▶ _Task to carry out_: Quote exactly, and only, the lines of the material below from the line with "HfMn2 (P63/mmc), +2%" through the line with "DOS near EF (about ±0.4 eV): 0.796".

▶ _Source information_:
══════════
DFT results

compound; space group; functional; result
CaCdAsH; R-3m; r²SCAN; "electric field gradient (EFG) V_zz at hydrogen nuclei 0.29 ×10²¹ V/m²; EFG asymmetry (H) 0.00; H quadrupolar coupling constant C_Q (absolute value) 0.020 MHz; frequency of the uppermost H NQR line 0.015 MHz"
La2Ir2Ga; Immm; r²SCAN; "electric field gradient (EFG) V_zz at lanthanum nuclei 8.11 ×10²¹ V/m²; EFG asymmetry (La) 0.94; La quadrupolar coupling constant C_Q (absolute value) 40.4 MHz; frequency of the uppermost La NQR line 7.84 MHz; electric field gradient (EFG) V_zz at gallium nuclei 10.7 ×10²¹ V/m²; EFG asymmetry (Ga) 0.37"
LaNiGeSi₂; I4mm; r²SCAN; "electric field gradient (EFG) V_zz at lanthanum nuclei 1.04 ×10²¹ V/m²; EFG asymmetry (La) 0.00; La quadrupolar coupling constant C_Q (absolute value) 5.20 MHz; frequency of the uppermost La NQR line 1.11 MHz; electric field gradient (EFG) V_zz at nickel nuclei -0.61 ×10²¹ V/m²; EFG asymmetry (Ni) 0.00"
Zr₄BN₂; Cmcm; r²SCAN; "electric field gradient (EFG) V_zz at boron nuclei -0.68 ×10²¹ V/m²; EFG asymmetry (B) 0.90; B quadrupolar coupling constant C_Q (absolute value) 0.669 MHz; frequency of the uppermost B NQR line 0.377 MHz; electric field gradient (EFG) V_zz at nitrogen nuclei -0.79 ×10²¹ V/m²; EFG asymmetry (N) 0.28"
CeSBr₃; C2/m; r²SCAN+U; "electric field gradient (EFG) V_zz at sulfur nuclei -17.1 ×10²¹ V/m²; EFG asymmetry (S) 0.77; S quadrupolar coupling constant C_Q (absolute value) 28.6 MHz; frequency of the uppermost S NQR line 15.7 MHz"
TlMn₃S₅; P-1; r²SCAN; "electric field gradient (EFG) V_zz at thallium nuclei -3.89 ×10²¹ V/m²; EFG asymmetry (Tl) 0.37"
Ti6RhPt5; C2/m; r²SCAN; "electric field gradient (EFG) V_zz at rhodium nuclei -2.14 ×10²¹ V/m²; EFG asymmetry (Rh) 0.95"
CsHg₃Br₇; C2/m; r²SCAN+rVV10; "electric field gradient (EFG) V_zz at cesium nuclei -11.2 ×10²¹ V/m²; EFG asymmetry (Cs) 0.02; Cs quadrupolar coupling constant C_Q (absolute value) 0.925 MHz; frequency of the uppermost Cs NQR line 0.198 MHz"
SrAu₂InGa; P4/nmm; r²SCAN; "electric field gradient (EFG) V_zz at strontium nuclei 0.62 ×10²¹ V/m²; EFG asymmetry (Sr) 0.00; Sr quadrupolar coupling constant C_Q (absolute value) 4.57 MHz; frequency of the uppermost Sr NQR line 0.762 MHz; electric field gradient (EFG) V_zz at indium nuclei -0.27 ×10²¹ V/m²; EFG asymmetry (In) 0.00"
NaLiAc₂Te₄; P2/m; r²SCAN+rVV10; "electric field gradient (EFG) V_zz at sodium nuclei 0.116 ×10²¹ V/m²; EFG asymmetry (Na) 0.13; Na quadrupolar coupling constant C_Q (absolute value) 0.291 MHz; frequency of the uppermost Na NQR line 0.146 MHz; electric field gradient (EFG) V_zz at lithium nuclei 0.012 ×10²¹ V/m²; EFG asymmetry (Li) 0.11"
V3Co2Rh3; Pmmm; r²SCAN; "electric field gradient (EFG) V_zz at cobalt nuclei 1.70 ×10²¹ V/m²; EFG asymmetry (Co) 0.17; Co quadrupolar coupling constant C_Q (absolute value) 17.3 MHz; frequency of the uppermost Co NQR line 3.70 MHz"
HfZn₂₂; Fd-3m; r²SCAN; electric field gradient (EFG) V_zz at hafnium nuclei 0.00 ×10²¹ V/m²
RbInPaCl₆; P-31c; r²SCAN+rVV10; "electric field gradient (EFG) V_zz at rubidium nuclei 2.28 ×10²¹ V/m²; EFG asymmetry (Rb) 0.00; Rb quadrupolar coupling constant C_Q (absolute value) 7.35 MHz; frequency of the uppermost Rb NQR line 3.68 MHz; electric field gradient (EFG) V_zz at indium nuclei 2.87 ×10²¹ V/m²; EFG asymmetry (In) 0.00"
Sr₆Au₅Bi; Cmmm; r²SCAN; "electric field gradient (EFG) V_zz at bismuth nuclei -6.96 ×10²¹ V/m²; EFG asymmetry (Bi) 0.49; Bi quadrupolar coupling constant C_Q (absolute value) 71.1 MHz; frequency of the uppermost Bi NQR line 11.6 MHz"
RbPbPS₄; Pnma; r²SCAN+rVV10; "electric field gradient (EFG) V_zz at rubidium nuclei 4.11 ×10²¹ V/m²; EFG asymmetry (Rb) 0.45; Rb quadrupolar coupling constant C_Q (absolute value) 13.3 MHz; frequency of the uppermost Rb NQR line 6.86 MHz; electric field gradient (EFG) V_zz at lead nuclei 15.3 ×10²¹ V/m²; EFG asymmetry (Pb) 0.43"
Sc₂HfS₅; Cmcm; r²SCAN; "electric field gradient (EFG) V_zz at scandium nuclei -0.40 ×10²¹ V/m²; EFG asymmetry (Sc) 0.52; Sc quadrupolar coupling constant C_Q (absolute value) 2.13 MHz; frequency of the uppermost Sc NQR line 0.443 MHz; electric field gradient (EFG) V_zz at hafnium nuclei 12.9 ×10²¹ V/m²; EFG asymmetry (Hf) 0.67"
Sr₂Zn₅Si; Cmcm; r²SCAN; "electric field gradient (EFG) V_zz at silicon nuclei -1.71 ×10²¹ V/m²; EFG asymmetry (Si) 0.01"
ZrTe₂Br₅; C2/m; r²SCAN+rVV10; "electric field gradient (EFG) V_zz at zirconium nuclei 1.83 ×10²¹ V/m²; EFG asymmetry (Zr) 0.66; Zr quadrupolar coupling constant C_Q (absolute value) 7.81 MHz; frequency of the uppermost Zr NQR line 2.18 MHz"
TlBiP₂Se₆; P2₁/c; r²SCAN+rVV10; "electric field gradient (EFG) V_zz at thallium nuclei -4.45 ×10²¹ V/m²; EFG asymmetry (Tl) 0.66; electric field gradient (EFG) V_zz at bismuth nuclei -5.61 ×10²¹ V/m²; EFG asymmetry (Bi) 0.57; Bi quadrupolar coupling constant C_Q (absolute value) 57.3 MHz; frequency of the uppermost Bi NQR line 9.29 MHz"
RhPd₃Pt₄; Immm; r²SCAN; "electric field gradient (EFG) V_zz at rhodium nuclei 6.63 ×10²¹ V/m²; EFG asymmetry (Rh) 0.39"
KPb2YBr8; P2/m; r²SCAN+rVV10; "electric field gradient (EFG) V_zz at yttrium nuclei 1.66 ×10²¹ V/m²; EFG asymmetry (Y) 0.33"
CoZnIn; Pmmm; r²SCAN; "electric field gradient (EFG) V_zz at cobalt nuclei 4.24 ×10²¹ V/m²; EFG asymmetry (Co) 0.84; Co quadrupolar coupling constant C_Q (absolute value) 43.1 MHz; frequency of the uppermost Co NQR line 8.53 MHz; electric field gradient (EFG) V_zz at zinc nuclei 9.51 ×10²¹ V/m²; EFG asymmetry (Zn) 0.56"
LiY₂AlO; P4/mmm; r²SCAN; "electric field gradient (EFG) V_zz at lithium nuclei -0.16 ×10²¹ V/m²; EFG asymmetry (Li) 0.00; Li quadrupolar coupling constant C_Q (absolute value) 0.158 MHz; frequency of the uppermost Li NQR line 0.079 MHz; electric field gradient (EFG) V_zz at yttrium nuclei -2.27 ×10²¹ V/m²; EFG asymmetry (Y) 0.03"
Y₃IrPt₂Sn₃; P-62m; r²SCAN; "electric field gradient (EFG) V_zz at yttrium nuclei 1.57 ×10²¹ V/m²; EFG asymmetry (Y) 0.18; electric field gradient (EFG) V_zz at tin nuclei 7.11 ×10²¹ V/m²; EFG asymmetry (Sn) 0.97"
══════════
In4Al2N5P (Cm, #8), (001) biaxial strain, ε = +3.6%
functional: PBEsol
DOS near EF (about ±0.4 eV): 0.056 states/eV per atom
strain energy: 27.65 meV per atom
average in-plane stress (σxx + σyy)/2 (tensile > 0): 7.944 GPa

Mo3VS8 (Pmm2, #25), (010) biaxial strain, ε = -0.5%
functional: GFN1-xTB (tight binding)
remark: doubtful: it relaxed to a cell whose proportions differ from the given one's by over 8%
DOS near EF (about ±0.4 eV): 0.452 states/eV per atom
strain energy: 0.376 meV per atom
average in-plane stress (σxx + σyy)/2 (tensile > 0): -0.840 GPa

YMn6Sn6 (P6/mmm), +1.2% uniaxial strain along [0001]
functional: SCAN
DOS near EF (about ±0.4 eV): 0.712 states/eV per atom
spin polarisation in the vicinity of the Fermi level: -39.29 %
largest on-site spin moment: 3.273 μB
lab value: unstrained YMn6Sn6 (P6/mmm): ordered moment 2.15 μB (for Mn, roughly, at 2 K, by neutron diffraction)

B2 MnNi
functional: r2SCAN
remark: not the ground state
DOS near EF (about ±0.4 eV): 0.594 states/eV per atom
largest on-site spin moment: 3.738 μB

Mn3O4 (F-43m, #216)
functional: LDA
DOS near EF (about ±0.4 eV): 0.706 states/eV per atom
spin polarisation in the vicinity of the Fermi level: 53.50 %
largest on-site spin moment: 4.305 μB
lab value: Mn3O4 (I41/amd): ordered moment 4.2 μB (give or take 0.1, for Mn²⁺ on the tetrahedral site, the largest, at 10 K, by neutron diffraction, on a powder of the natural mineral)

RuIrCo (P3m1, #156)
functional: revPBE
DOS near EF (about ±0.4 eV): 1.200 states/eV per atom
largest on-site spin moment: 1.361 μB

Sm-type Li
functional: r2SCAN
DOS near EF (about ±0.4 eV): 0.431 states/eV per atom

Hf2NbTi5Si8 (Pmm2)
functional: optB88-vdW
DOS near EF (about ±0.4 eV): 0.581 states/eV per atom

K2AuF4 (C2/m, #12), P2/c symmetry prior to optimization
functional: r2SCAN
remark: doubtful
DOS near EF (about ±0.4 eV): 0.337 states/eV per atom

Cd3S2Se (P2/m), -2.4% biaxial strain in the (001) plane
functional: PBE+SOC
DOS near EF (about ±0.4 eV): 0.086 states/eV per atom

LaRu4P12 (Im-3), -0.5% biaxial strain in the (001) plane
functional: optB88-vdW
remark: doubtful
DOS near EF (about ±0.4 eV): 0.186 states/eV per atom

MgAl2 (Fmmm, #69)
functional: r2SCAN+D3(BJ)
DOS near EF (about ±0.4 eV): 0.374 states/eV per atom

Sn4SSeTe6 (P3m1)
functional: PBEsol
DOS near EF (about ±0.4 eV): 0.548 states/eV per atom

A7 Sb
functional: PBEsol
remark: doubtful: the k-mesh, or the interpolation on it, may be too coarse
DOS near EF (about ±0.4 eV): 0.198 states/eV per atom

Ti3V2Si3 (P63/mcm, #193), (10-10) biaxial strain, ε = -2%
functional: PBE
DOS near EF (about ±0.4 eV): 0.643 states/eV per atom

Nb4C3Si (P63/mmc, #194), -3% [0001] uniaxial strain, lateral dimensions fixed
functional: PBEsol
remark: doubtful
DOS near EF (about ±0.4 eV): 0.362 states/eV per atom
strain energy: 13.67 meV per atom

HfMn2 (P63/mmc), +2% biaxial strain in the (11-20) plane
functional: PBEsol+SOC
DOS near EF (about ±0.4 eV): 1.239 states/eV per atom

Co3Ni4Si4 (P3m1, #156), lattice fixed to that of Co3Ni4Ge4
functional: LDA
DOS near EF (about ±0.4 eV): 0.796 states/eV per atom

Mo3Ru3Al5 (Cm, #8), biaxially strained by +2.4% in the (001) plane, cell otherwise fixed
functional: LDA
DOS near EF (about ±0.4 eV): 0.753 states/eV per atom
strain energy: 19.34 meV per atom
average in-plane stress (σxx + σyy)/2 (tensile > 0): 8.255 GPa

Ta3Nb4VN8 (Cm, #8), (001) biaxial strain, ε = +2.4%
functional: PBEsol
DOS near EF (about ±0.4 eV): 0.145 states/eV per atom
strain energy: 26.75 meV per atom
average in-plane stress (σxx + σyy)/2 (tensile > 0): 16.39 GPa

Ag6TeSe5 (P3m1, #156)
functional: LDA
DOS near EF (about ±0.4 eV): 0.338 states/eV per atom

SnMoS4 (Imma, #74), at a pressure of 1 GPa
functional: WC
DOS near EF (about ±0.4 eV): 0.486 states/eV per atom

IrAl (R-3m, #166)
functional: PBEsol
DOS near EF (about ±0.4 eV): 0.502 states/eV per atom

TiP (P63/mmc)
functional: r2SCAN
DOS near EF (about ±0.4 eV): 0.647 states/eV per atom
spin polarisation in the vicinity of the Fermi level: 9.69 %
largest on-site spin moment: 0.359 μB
══════════
▶ _Response to the task_:
HfMn2 (P63/mmc), +2% biaxial strain in the (11-20) plane
functional: PBEsol+SOC
DOS near EF (about ±0.4 eV): 1.239 states/eV per atom

Co3Ni4Si4 (P3m1, #156), lattice fixed to that of Co3Ni4Ge4
functional: LDA
DOS near EF (about ±0.4 eV): 0.796 states/eV per atom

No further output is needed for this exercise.